▶ **Aim of the task**: Write the entries out exactly, with the final line being the one containing "on each other's".

▶ **Available records**:
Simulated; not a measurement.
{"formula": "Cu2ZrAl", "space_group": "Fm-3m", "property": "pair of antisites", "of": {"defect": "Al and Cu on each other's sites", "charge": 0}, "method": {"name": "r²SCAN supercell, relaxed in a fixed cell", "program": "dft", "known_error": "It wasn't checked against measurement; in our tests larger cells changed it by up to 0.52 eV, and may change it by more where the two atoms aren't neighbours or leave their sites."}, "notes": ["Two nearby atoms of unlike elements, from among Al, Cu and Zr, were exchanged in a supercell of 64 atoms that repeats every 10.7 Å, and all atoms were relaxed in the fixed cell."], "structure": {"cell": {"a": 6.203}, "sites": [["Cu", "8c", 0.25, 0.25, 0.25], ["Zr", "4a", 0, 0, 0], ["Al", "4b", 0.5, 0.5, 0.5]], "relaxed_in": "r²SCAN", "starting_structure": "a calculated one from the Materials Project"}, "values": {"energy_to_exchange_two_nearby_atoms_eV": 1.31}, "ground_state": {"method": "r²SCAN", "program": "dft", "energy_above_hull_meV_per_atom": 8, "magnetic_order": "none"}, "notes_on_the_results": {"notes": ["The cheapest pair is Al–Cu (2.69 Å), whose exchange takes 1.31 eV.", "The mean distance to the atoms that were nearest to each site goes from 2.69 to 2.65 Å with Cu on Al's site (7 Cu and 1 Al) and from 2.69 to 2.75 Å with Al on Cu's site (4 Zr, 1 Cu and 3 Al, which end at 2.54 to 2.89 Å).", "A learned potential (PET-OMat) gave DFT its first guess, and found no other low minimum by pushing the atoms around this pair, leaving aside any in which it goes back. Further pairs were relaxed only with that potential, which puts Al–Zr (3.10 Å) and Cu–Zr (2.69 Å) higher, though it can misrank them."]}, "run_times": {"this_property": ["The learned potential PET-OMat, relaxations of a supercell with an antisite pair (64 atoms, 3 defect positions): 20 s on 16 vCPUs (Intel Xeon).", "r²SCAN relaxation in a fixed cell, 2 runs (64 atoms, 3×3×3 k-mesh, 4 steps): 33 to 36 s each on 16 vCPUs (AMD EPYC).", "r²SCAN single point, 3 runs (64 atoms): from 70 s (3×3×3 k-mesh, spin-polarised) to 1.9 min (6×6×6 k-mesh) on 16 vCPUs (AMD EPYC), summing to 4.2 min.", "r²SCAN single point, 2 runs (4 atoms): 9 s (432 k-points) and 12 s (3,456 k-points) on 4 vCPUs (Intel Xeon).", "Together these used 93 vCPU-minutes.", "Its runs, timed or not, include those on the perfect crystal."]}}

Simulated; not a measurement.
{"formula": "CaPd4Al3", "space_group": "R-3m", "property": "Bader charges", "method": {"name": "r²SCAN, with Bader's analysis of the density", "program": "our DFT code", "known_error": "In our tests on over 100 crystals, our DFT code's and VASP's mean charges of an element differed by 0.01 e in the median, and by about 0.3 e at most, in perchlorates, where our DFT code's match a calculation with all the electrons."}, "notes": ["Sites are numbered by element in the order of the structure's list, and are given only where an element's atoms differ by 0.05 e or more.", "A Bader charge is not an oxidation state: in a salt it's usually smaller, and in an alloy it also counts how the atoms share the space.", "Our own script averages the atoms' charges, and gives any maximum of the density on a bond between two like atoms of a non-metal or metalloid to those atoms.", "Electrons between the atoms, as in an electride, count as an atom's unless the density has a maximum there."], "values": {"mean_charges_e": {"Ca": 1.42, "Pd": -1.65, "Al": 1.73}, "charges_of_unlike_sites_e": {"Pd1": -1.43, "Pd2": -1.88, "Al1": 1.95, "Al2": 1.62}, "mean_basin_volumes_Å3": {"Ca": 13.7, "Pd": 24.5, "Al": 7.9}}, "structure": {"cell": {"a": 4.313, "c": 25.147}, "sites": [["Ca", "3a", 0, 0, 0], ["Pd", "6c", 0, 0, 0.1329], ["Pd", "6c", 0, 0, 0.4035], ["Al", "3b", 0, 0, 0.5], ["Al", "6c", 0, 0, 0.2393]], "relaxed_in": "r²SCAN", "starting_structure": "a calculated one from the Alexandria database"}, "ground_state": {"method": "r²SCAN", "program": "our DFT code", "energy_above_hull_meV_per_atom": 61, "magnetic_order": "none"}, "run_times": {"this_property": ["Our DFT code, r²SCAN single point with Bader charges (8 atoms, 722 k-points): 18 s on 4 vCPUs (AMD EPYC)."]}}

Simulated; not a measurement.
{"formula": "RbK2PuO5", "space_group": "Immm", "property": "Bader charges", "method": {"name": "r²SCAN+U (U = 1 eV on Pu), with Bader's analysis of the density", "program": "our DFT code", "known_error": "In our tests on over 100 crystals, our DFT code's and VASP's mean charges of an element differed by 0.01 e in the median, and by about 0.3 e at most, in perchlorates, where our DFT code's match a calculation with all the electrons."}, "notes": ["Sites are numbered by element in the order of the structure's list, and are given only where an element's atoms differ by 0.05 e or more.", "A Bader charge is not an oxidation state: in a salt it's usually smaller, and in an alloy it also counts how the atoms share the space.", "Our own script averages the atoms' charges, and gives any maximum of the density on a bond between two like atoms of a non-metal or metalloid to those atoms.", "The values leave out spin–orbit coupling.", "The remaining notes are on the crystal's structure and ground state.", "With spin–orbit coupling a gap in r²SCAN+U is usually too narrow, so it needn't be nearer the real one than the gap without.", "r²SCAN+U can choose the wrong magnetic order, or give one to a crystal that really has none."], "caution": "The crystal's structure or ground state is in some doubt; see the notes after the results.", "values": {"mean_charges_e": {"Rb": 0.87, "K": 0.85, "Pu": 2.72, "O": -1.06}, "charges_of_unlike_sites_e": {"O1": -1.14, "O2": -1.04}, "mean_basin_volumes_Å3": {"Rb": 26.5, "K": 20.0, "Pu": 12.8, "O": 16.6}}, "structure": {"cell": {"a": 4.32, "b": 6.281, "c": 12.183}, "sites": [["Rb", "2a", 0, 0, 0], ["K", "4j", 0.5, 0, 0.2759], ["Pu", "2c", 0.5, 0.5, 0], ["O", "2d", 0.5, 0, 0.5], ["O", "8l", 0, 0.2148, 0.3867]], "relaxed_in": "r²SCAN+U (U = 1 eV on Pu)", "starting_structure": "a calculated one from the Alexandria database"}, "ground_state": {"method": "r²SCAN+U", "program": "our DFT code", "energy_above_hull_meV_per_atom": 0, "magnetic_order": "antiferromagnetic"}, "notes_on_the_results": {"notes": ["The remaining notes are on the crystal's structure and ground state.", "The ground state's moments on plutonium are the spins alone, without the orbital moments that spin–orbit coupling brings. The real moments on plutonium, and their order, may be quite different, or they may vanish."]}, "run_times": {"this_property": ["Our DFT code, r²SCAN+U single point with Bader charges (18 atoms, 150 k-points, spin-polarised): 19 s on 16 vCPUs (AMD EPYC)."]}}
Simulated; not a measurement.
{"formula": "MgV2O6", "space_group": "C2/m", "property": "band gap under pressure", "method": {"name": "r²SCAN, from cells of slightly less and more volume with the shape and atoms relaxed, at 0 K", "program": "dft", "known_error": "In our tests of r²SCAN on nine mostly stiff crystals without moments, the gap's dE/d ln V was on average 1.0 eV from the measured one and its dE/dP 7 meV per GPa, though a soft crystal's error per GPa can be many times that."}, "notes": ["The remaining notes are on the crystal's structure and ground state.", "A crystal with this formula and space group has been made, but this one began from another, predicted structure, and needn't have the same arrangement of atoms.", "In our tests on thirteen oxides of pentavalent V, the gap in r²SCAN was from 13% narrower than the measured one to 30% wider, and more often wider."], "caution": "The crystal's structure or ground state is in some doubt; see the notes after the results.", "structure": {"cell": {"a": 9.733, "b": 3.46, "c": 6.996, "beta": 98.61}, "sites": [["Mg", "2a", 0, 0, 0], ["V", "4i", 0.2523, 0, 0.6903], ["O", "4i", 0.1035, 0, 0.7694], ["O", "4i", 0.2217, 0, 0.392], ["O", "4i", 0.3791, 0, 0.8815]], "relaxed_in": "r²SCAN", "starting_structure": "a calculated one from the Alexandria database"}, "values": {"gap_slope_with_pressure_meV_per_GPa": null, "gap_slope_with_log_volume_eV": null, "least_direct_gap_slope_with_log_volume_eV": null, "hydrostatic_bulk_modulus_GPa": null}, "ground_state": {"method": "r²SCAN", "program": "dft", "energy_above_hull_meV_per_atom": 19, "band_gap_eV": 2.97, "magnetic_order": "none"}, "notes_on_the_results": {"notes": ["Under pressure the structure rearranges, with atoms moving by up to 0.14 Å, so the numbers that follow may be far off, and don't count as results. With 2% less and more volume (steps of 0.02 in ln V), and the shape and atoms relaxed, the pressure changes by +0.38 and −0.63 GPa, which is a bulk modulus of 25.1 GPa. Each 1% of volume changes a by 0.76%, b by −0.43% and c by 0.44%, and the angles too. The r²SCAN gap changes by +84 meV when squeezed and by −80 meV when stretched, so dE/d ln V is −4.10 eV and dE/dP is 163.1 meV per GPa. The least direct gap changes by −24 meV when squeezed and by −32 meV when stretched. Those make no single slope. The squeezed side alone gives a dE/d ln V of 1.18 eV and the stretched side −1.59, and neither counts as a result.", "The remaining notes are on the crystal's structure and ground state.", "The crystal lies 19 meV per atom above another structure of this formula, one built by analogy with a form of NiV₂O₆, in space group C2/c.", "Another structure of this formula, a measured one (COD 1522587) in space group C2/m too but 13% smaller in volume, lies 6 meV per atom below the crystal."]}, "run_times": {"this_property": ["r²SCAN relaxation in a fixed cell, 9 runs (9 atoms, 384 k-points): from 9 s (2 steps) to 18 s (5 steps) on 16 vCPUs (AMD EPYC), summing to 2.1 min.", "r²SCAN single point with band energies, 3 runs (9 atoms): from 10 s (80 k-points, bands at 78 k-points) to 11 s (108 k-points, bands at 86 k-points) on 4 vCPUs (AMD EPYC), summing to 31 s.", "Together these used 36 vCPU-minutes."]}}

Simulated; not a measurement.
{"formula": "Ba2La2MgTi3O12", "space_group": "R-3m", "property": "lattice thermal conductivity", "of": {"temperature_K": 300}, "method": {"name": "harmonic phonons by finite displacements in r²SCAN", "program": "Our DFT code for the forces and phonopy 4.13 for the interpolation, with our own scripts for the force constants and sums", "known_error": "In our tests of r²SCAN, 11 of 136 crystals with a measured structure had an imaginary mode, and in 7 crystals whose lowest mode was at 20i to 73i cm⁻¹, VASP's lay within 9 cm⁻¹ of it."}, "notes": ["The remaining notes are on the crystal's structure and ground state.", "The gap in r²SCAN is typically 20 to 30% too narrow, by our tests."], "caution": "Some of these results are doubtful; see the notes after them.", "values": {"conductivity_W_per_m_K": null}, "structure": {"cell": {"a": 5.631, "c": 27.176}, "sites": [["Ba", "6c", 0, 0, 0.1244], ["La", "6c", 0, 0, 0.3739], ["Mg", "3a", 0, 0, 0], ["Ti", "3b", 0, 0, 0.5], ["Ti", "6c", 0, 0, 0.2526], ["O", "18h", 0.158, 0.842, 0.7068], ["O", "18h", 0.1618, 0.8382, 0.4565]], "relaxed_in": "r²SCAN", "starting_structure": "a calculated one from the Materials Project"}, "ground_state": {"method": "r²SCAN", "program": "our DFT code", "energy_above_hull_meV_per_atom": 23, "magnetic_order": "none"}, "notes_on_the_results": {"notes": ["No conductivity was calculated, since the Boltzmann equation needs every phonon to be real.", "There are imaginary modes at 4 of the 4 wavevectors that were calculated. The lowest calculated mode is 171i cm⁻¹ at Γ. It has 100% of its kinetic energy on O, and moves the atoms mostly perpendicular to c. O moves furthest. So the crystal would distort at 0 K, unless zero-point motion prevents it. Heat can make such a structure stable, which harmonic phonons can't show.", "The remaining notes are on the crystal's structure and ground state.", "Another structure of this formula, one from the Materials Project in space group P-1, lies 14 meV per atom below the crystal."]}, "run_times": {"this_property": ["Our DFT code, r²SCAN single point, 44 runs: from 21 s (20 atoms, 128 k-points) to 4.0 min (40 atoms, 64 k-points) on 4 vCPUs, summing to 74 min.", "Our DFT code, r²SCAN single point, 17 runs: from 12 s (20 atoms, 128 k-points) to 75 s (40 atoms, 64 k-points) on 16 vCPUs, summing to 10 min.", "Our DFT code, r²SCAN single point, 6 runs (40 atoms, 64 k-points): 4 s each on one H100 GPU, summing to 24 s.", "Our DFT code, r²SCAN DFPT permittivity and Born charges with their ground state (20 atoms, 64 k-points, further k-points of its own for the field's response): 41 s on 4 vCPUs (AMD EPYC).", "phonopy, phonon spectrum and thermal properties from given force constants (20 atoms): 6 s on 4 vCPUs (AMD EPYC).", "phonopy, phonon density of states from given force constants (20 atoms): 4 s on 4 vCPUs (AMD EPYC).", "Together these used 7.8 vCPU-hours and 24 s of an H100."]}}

▶ **Answer to the exercise**:
Simulated; not a measurement.
{"formula": "Cu2ZrAl", "space_group": "Fm-3m", "property": "pair of antisites", "of": {"defect": "Al and Cu on each other's sites", "charge": 0}, "method": {"name": "r²SCAN supercell, relaxed in a fixed cell", "program": "dft", "known_error": "It wasn't checked against measurement; in our tests larger cells changed it by up to 0.52 eV, and may change it by more where the two atoms aren't neighbours or leave their sites."}, "notes": ["Two nearby atoms of unlike elements, from among Al, Cu and Zr, were exchanged in a supercell of 64 atoms that repeats every 10.7 Å, and all atoms were relaxed in the fixed cell."], "structure": {"cell": {"a": 6.203}, "sites": [["Cu", "8c", 0.25, 0.25, 0.25], ["Zr", "4a", 0, 0, 0], ["Al", "4b", 0.5, 0.5, 0.5]], "relaxed_in": "r²SCAN", "starting_structure": "a calculated one from the Materials Project"}, "values": {"energy_to_exchange_two_nearby_atoms_eV": 1.31}, "ground_state": {"method": "r²SCAN", "program": "dft", "energy_above_hull_meV_per_atom": 8, "magnetic_order": "none"}, "notes_on_the_results": {"notes": ["The cheapest pair is Al–Cu (2.69 Å), whose exchange takes 1.31 eV.", "The mean distance to the atoms that were nearest to each site goes from 2.69 to 2.65 Å with Cu on Al's site (7 Cu and 1 Al) and from 2.69 to 2.75 Å with Al on Cu's site (4 Zr, 1 Cu and 3 Al, which end at 2.54 to 2.89 Å).", "A learned potential (PET-OMat) gave DFT its first guess, and found no other low minimum by pushing the atoms around this pair, leaving aside any in which it goes back. Further pairs were relaxed only with that potential, which puts Al–Zr (3.10 Å) and Cu–Zr (2.69 Å) higher, though it can misrank them."]}, "run_times": {"this_property": ["The learned potential PET-OMat, relaxations of a supercell with an antisite pair (64 atoms, 3 defect positions): 20 s on 16 vCPUs (Intel Xeon).", "r²SCAN relaxation in a fixed cell, 2 runs (64 atoms, 3×3×3 k-mesh, 4 steps): 33 to 36 s each on 16 vCPUs (AMD EPYC).", "r²SCAN single point, 3 runs (64 atoms): from 70 s (3×3×3 k-mesh, spin-polarised) to 1.9 min (6×6×6 k-mesh) on 16 vCPUs (AMD EPYC), summing to 4.2 min.", "r²SCAN single point, 2 runs (4 atoms): 9 s (432 k-points) and 12 s (3,456 k-points) on 4 vCPUs (Intel Xeon).", "Together these used 93 vCPU-minutes.", "Its runs, timed or not, include those on the perfect crystal."]}}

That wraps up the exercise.